In the year since Sweetland took responsibility for supporting multilingual undergraduate students several new offerings have been developed. The section below describes them, and includes students’ views, as well.
The first brave volunteer steps gingerly onto the brightly lit stage, takes his place before a festive blue and gold bouquet, looks with obvious trepidation into the dark cavern of Rackham Auditorium, adjusts his glasses, unfolds his notes, and proclaims with waxing authority and confidence a passage from one of the speeches of American President John F. Kennedy. As the last echoes fade, the audience pauses in appreciative silence, then bursts into the warm and well deserved round of applause that prompts the speaker to take a bow. With a smile of relief and pride, the student steps off the stage and resumes his seat to enjoy the proclamations, improv comedy, and songs of his fellow classmates, each of whom performs boldly in a foreign language.
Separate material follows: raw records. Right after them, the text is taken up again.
First-principles data

HSEsol predicts that AuCuGa (space group P3m1) has a cell volume per atom of 14.7 Å³/atom. r²SCAN predicts that BaAgZnAs₂ (space group I-4m2) has a ρ_calc of 6.535 g/cm³, a mean nearest-neighbour (NN) spacing of 2.797 Å, a unit-cell parameter a of 4.283 Å, a lattice parameter c of 12.75 Å and a mean bond length between the Ag site and its 4 nearest neighbours of 2.633 Å. LDA gives MgSiO3 (space group R3c) (at 4.5 GPa) a calculated E_gap of 5.86 eV. Measurements on MgSiO3 (enstatite, Pbca) at ambient pressure find a band gap of 8.8 eV (300 K, normal-incidence specular reflectance). PET-MAD-S 1.6 (machine-learned potential) predicts that BaLa2Cu (space group P4mm) has a G_VRH of 11.06 GPa, a VRH Young's modulus of 28.87 GPa, a C11 of 46.74 GPa, a C12 of 12.42 GPa, a C13 of 17.55 GPa and a C33 of 34.41 GPa. PBEsol predicts that SrPdAg₄ (space group P-6m2) (-3% equibiaxial strain in (10-10)) (remark: without LO-TO splitting) has a highest optical phonon frequency at Γ of 231 cm⁻¹. GFN1-xTB (tight binding) gives GaAl₃As₃Sb (space group R3m) an incompressibility of 55 GPa. MACE-MPA-0 (machine-learned potential) predicts that ScZn3AlO6 (space group R3m) (remark: without LO-TO splitting) has a highest optical phonon frequency at Γ of 636 cm⁻¹. optPBE-vdW predicts that YKSTe (space group R3m) has a cell volume per atom of 31.1 Å³/atom. LDA (VWN) predicts that tantalum digermanide (space group I4/mmm) has a near-Fermi-level density of states (DOS, window half-width ≈ 0.2 eV) of 0.282 states/eV per atom and an average Fermi velocity of 7.730 10⁵ m/s. PBEsol predicts that Zr₂VRh (space group P4/mmm) has a cell volume per atom of 17.3 Å³/atom. r²SCAN gives AuCd₄ (space group I4/mmm) a cell volume per atom of 20.7 Å³/atom. DD-RSH-CAM predicts that Na₂PbI₄ (space group Cmmm) has a calculated lowest direct band-gap energy E_dir of 4.606 eV.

Calculated properties

CsCl-type LaTl | RPBE | cell length a: 4.042 angstrom; vs expt.: a = 3.922 Å (CsCl type, 298 K)
fluorite-type CoSi2, vacancy–Pt complex (VCo–PtCo), most stable configuration on the diffusion path | r2SCAN (remark: a rival form or path lies close; not checked against measurements) | relaxation volume ΔV_rel: 4.8 Å^3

{"formula": "MgPt4Zn3", "sg": "No. 139", "xc": "r²SCAN", "ΔH_f [eV/atom]": -0.7}
{"formula": "La5AlGe2", "sg": "No. 140", "xc": "r²SCAN", "ΔH_f [eV/atom]": -0.6}
{"formula": "SrNi2(PO4)2", "sg": "No. 148", "xc": "r2SCAN+U", "calculated minimum direct band gap [eV]": 4.34}
{"formula": "MnSn2SbTe5", "sg": "No. 36", "xc": "r2SCAN+rVV10 shifted to the HSE06 gap", "refractive index along the a axis at 589 nm": 3.72, "refractive index n_b at 589 nm": 4.42, "c-axis refractive index at 589 nm": 4.11}
{"formula": "alpha-SrCr2O4", "xc": "r2SCAN+U", "net magnetic moment μ [μ_B/atom]": 0.0}
{"formula": "Rh13Ir3", "sg": "No. 38", "xc": "r²SCAN", "worst-axis ρ_0λ [×10⁻¹⁶ Ω m²]": 7.96}
{"formula": "NbV2Ga3", "sg": "No. 65", "xc": "r²SCAN", "Ga 4p electron count per atom (filled states)": 2.3, "E_F-referenced center of mass of the occupied Ga 4p partial DOS [eV]": -4.01}
{"formula": "C20H24N6NiO4", "sg": "No. 2", "xc": "r2SCAN+rVV10", "bulk modulus B_0 [GPa]": 14}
First-principles data

When SrMgZnSi2 in I-4m2 is calculated with r²SCAN, the bulk modulus K is 62 GPa.

When Ti5V in Amm2 is calculated with r²SCAN, the bulk modulus K is 107 GPa.

We ran r²SCAN on Sc4CS3 in I4/mmm and found that its bulk modulus K is 111 GPa.

We ran r²SCAN on La2Rh7 in R-3m and found that its bulk modulus K is 165 GPa.

We ran r²SCAN on BaTi(AsO4)2 in P-3 and found that its bulk modulus K is 44 GPa.

We ran r²SCAN on Pt6Zn2B in Fm-3m and found that its bulk modulus K is 224 GPa.

When Mg13Ag3 in P-6m2 is calculated with r²SCAN, the bulk modulus K is 49 GPa.

We ran r2SCAN+rVV10 on Pr10C4Br15 in P-1 and found that its bulk modulus K is 29 GPa.

We ran r²SCAN on CaMgCu2 in R-3m and found that its bulk modulus K is 44 GPa.

We ran r²SCAN on Sr2GaZrS5 in Cmc21 and found that its bulk modulus K is 52 GPa.

Experiment gives CaF2 (Pnma) a bulk modulus of 74 GPa (α-PbCl2 type, high-pressure phase, extrapolated to zero pressure). We ran r²SCAN on CaF2 in Pnma and found that its bulk modulus K is 85 GPa.

When Mg2TeSe in R3m is calculated with r2SCAN+rVV10, the bulk modulus K is 44 GPa.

In2SbAs (I-42m) by PBE0 (remark: doubtful: it includes the strain energy of another functional's geometry) -> energy relative to the P-4m2 order with 33% unlike pairs -2.227 meV/atom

compound	space group	theory	theoretical minimum vertical band gap [eV]
ordered MoSe0.5Te1.5	P3m1	HSE06@PBE	1.370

What is this foreign language and who are these talented U-M students who are courageous enough to get up and perform on the big stage at Rackham Auditorium? The language is English, and the class is Writing 240: Academic Communication for Multilingual Students. In this one-credit course, students explore the rhetorical structure of American academic lectures as well as the cultural and linguistic expectations of discussion-based university classes, so that they may become more skillful listeners, speakers, and note-takers in their second language. Along the way, they develop confidence in speaking through participation in activities that focus attention on linguistic concepts such as stress, timing, vowel quality, and the mechanics of both vocal production and vocal projection.
When not delivering speeches on either the big stage or in the classroom, students in Writing 240 spend a good deal of time both discussing and writing about the qualities of effective academic oral communication. Lecture analysis reports prompt students to think, for example, about the importance of providing one’s listeners with a clear thesis statement, a roadmap, and appropriate transitions. Reflective essays help students set realistic long- and short-term speaking and listening goals. Interviews with peers who use English as their first language provide, perhaps, one of the most important learning and confidence-building activities of the class. That is, through interviewing others about their listening, note-taking, and classroom participation strategies, students come to realize that these elements of academic life must be learned and practiced by all students, not just those who call English their second language!